WHAT IS EXPECTED: Print out the full listing below, word for word.

DATA:
Calculated properties

[r2SCAN] tetragonal TiNb2Mo2Tc2 in No. 139: volume = 15.8 Å³/atom
[r2SCAN] rhombohedral Mn9Al in No. 166: volume = 14.8 Å³/atom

TASK RESULT:
Calculated properties

[r2SCAN] tetragonal TiNb2Mo2Tc2 in No. 139: volume = 15.8 Å³/atom
[r2SCAN] rhombohedral Mn9Al in No. 166: volume = 14.8 Å³/atom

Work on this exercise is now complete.